The Harris Award was created through an endowment gift from the family of the late Hiter Harris Jr., a leading Virginia banker and a member of VFIC's board from 1973-98 and includes a stipend to support the recipient's scholarly research and professional development activities. The Harris family endowed the award to highlight the special features of VFIC colleges and universities by recognizing faculty members "whose professional history reflects a strong, clear and abiding commitment to excellence in classroom teaching within the undergraduate liberal arts and sciences."
In announcing the 2011 Harris Award recipient, Robert Woltz, chairman of VFIC, noted that "the selection committee focused on four criteria in the review process - the nominee's impact on and involvement with undergraduate students; scholarly approach to teaching and learning; contributions to undergraduate education in the institution, community and profession; and, endorsements from colleagues and current or former students. We are pleased to recognize Dr. Werth for his 19-year commitment to the students at Hampden-Sydney College and around the country."

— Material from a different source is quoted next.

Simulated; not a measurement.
{"material": "Cd on diamond(110)", "family": "contacts to diamond", "design": {"semiconductor": "diamond", "face": "(110)", "contact": "Cd", "termination": null}, "name": "Cd on diamond(110)", "semiconductor": "diamond", "semiconductor_face": "(110)", "contact": "Cd", "contact_structure": "hcp", "contact_space_group": "P6_3/mmc", "spin": "none, so any magnetic order is left out", "terminating_element": null, "segregated_element": null, "method": "Periodic cells of alternating semiconductor and contact, each with two interfaces and its own orientation of the contact, which takes the strain. The learned potential PET-MAD chose each cell's endings and arrangement. Our DFT code then relaxed all but the semiconductor's middle in r²SCAN (PAW, 480 eV). A barrier joins r²SCAN's Fermi level to the bulk's HSE06 band edges through the electrostatic potential in that middle, with spin–orbit coupling in the valence edge. It and the interface energy are means of the cell's two interfaces. The interface energy is against the bulk semiconductor and the strained contact, whose strain energy is the learned potential's, at the chemical potentials given, which are in the middle of any range that is left free, and against the pure element for any added atoms. That with no reservoir has each cell at the potentials that favour it least, of those that the two crystals allow. A relaxation has settled once its forces are under 0.12 eV/Å and the next step promises under 0.03 eV, or once they are under 0.35 eV/Å and two steps have gained under 0.03 eV.", "check_against_measurements": {"summary": "This method failed its comparison with measurements on such contacts. Against published hole barriers of 38 contacts on bare or terminated diamond, it was 0.62 eV off (root mean square), and 0.31 eV too high on average. The difference between two contacts or terminations was 0.66 eV off, which ties with the 0.67 eV of predicting none. Compounds and interface energies are unchecked. That comparison came before terminated faces were made to keep their order, and a rerun of most of those cases was no better. The calculated gap is 5.30 eV, against a measured 5.47 (as quoted by Baumann and Nemanich, Journal of Applied Physics 83, 2072, 1998). So these values are this method's, and aren't known to be a real contact's.", "properties": {}}, "notes": ["every interface is clean and at 0 K; the search lets the outer 3 to 4 Å of each crystal mix, which for a reactive metal can take up most or all of the contact, as that may be only 11 Å thick", "the search is short and can miss the lowest arrangement, and the barriers have no image lowering or band bending", "the k-mesh is shifted to leave out the zone's centre, so states at a band's very edge aren't sampled; a negative barrier means that the Fermi level lies in the band, and its size is rough", "VASP supplied the band edges' small steps from the k-mesh to the true extrema, and the spin–orbit shift"], "electron_barrier_eV": 3.86, "hole_barrier_eV": 1.44, "hse06_band_gap_eV": 5.3, "interface_energy_J_per_m2": 4.66, "interface_energy_with_no_reservoir_J_per_m2": 4.66, "values_are": "means over the cells", "cells_without_a_result": 0, "barrier_standard_error_eV": 0.08, "barrier_standard_error_is": "from the 0.14 eV by which such a contact's cells usually scatter", "chemical_potentials_against_the_elements_eV": {"C": 0.0, "Cd": 0.0}, "cells": [{"contact_face": "(0001)", "contact_strains_percent": [5.1, -6.6], "area_angstrom2": 44.8, "formula": "C120Cd25", "electron_barrier_eV": 3.85, "hole_barrier_eV": 1.44, "interface_energy_J_per_m2": 4.38, "k_mesh": [4, 4, 1], "largest_force_eV_per_angstrom": 0.169, "relaxation_settled": true, "thickest_mixed_layer_angstrom": 0.0, "contact_atoms": 25, "contact_atoms_over_3.6_angstrom_from_the_semiconductors": 17, "structure_from_the_learned_potential": {"lattice_angstrom": [[-5.035, 3.561, 0.0], [-2.518, -7.121, 0.0], [-3.123, -1.338, 27.902]], "species": ["Cd", "Cd", "Cd", "Cd", "Cd", "Cd", "Cd", "Cd", "Cd", "C", "C", "C", "C", "C", "C", "C", "C", "C", "C", "C", "C", "C", "C", "C", "C", "C", "C", "C", "C", "C", "C", "C", "C", "C", "C", "C", "C", "C", "C", "C", "C", "C", "C", "C", "C", "C", "C", "C", "C", "C", "C", "C", "C", "C", "C", "C", "C", "C", "C", "C", "C", "C", "C", "C", "C", "C", "C", "C", "C", "C", "C", "C", "C", "C", "C", "C", "C", "C", "C", "C", "C", "C", "C", "C", "C", "C", "C", "C", "C", "C", "C", "C", "C", "C", "C", "C", "C", "C", "C", "C", "C", "C", "C", "C", "C", "C", "C", "C", "C", "C", "C", "C", "C", "C", "C", "C", "C", "C", "C", "C", "C", "C", "C", "C", "C", "C", "C", "C", "C", "Cd", "Cd", "Cd", "Cd", "Cd", "Cd", "Cd", "Cd", "Cd", "Cd", "Cd", "Cd", "Cd", "Cd", "Cd", "Cd"], "cartesian_positions_angstrom": [[-4.375, -3.054, -11.146], [-5.708, -0.442, -11.089], [-3.627, 1.777, -10.936], 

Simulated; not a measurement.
{"formula": "NbP4O12", "space_group": "C2/c", "property": "relaxed structure and formation energy", "method": {"name": "r²SCAN", "program": "dft", "known_error": "On oxides and halides in our tests, it missed measured formation enthalpies by 0.07 eV per atom and volumes by 1% on average. Its competing phases and elements may have used any of our builds. Put on one zero, their energies agreed within 0.13 meV per atom in nine of ten, but about one magnetic run in fifty ended in another state."}, "notes": ["The hull is built from a list of measured and predicted phases of these elements, in the same method. Most of those were relaxed by a learned potential and then loosely by DFT, which in a few left the potential's cell as it was.", "In our tests the cohesive energies of 22 transition metals missed by 0.4 eV per atom on average, and a compound carries its elements' errors in proportion.", "A label such as P1 counts that element's sites, in the structure's order.", "The formation energy is relative to bcc Nb, black P (measured enthalpies usually start from red P or else from white P, which lies higher) and O₂ molecules.", "The relaxed crystal is itself among the listed phases, one from the Materials Project.", "r²SCAN can choose the wrong magnetic order, or give one to a crystal that really has none."], "caution": "Some of these results are doubtful; see the notes after them.", "structure": {"cell": {"a": 12.141, "b": 8.367, "c": 10.356, "beta": 121.42}, "sites": [["Nb", "4e", 0, 0.0547, 0.25], ["P", "8f", -0.0003, 0.2638, 0.973], ["P", "8f", 0.2009, 0.4844, 0.1871], ["O", "8f", 0.0282, 0.1244, 0.9058], ["O", "8f", 0.0248, 0.2328, 0.4018], ["O", "8f", 0.1131, 0.3616, 0.6602], ["O", "8f", 0.1179, 0.3846, 0.033], ["O", "8f", 0.1856, 0.0432, 0.3251], ["O", "8f", 0.2294, 0.4024, 0.3248]], "relaxed_in": "r²SCAN", "before_relaxation": {"source": "a calculated one from the Materials Project", "space_group": "C2/c", "cell": {"a": 11.917, "b": 8.442, "c": 10.338, "beta": 119.93}, "sites": [["Nb", "4e", 0, 0.059, 0.25], ["P", "8f", 0.0095, 0.2645, 0.9787], ["P", "8f", 0.1995, 0.4871, 0.1985], ["O", "8f", 0.0331, 0.1255, 0.9052], ["O", "8f", 0.0341, 0.2356, 0.4089], ["O", "8f", 0.0872, 0.3813, 0.6494], ["O", "8f", 0.1414, 0.3644, 0.0586], ["O", "8f", 0.1883, 0.0627, 0.3138], ["O", "8f", 0.2292, 0.4194, 0.3424]]}}, "values": {"formation_energy_eV_per_atom": -2.328, "energy_above_hull_meV_per_atom": 16, "cohesive_energy_eV_per_atom": 5.51, "band_gap_eV": 0.96, "gap_is_direct": false, "least_direct_gap_eV": 0.98, "density_g_per_cm3": 3.02, "volume_Å3_per_atom": 13.2, "magnetic_order": "antiferromagnetic", "kind_of_order_is_decided_in_this_method": false, "net_moment_μB_per_formula_unit": 0.0, "dimensions_of_bonding": 3, "is_polar": false, "nearest_neighbours_Å": {"P–O": 1.45, "Nb–O": 1.97}, "neighbours": {"Nb": "6 O (2 at 1.97, 2 at 2.07 and 2 at 2.10 Å) [NbO₆ octahedron]", "P1 and P2": "4 O at 1.45 to 1.61 Å", "O1, O2 and O5": "1 P at 1.49 to 1.53 Å and 1 Nb at 1.97 to 2.10 Å (P–O–Nb 140 to 159°)", "O3 and O4": "2 P at 1.57 to 1.61 Å (134 to 140° apart)", "O6": "1 P at 1.45 Å"}, "lowest_mixture_of_other_formulas": [{"formula": "Nb2(PO4)3", "space_group": "R-3c", "share_of_atoms": 0.5, "formation_energy_eV_per_atom": -2.595, "structure_is_from": "the Materials Project"}, {"formula": "P2O5", "space_group": "Pnma", "share_of_atoms": 0.494, "formation_energy_eV_per_atom": -2.118, "structure_is_from": "the Materials Project"}, {"formula": "P", "share_of_atoms": 0.006}], "energy_above_that_mixture_meV_per_atom": 16}, "notes_on_the_results": {"notes": ["DFT reaches this structure both by itself and after a learned potential has taken the relaxation's first steps. No distortion of lower symmetry was looked for, except any that an order of spins or orbitals brings, so the crystal may be unstable against one.", "The lowest orders that were compared lie within 1 meV per magnetic atom of each other, so in this method the crystal would order only below about 10 K, if at all, unless other pairs of spins couple more strongly.", "Through its 6 O, Nb shares corners with 6 P. Through its 4 O, P1 shares corners with 2 Nb and 2 P (P–O–P 134 to 140°). Through its 4 O, P2 shares corners with 1 Nb and 2 P (P–O–P 134 to 140°).", "Learned potentials relaxed some other structures of this formula and put them higher, and DFT didn't calculate them, so one may still be lower. Of those with another symmetry than this one, the nearest is in space group Pbcn, and is estimated to lie about 20 meV per atom higher.", "The magnetic order is undecided, since the lowest states are too close to rank with confidence.", "The gap depends on the order: in r²SCAN and on the same k-points, another state, with a net moment of 1.0 μB per formula unit, has a gap that is 0.20 eV narrower.", "The band gap is indirect, from the zone-boundary point k = (0, 0, 0.5) to the zone-boundary point k = (1, 0, 0). The least direct gap lies at the zone-boundary point k = (1, 0, 0). Here k is in the reciprocal axes of the conventional cell.", "Without a U, the gap in r²SCAN of a compound with moments on an open d shell can be several times too narrow."]}, "run_times": {"relaxation_and_ground_state": ["The learned potential PET-MAD, first guess at the structure, which DFT may not use (34 atoms): 26 s on 4 vCPUs (Intel Xeon).", "r²SCAN single point, 19 runs: from 9 s (34 atoms, 48 k-points, light settings) to 39 s (34 atoms, 100 k-points, spin-polarised) on 16 vCPUs, summing to 6.6 min.", "r²SCAN relaxation, 2 runs (34 atoms, spin-polarised, 9 steps): 32 s (30 k-points) and 39 s (48 k-points) on 16 vCPUs (AMD EPYC).", "r²SCAN single point with band energies, 2 runs (34 atoms, 100 k-points, spin-polarised): 62 s (bands at 49 k-points) and 97 s (bands at 105 k-points) on 16 vCPUs (AMD EPYC).", "Together these used 2.8 vCPU-hours."]}}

A graduate of Duke University with a Ph.D. from Harvard, "Dr. Werth is an accomplished scholar who publishes extensively within his scientific discipline; he publishes articles at a rate that is laudable for a scholar at a small liberal arts college with an especially heavy teaching load," notes Robert Herdegen, dean of the faculty at Hampden-Sydney College. "He is an extraordinary teacher, who teaches by example. Students see that he puts into practice the lessons that he gives them, demonstrating that one can gain full appreciation of the world in which we live only with a knowledge and understanding of sciences, the humanities, and the social sciences. Students learn these lessons in his classroom, but they also learn by emulating the example he sets for them."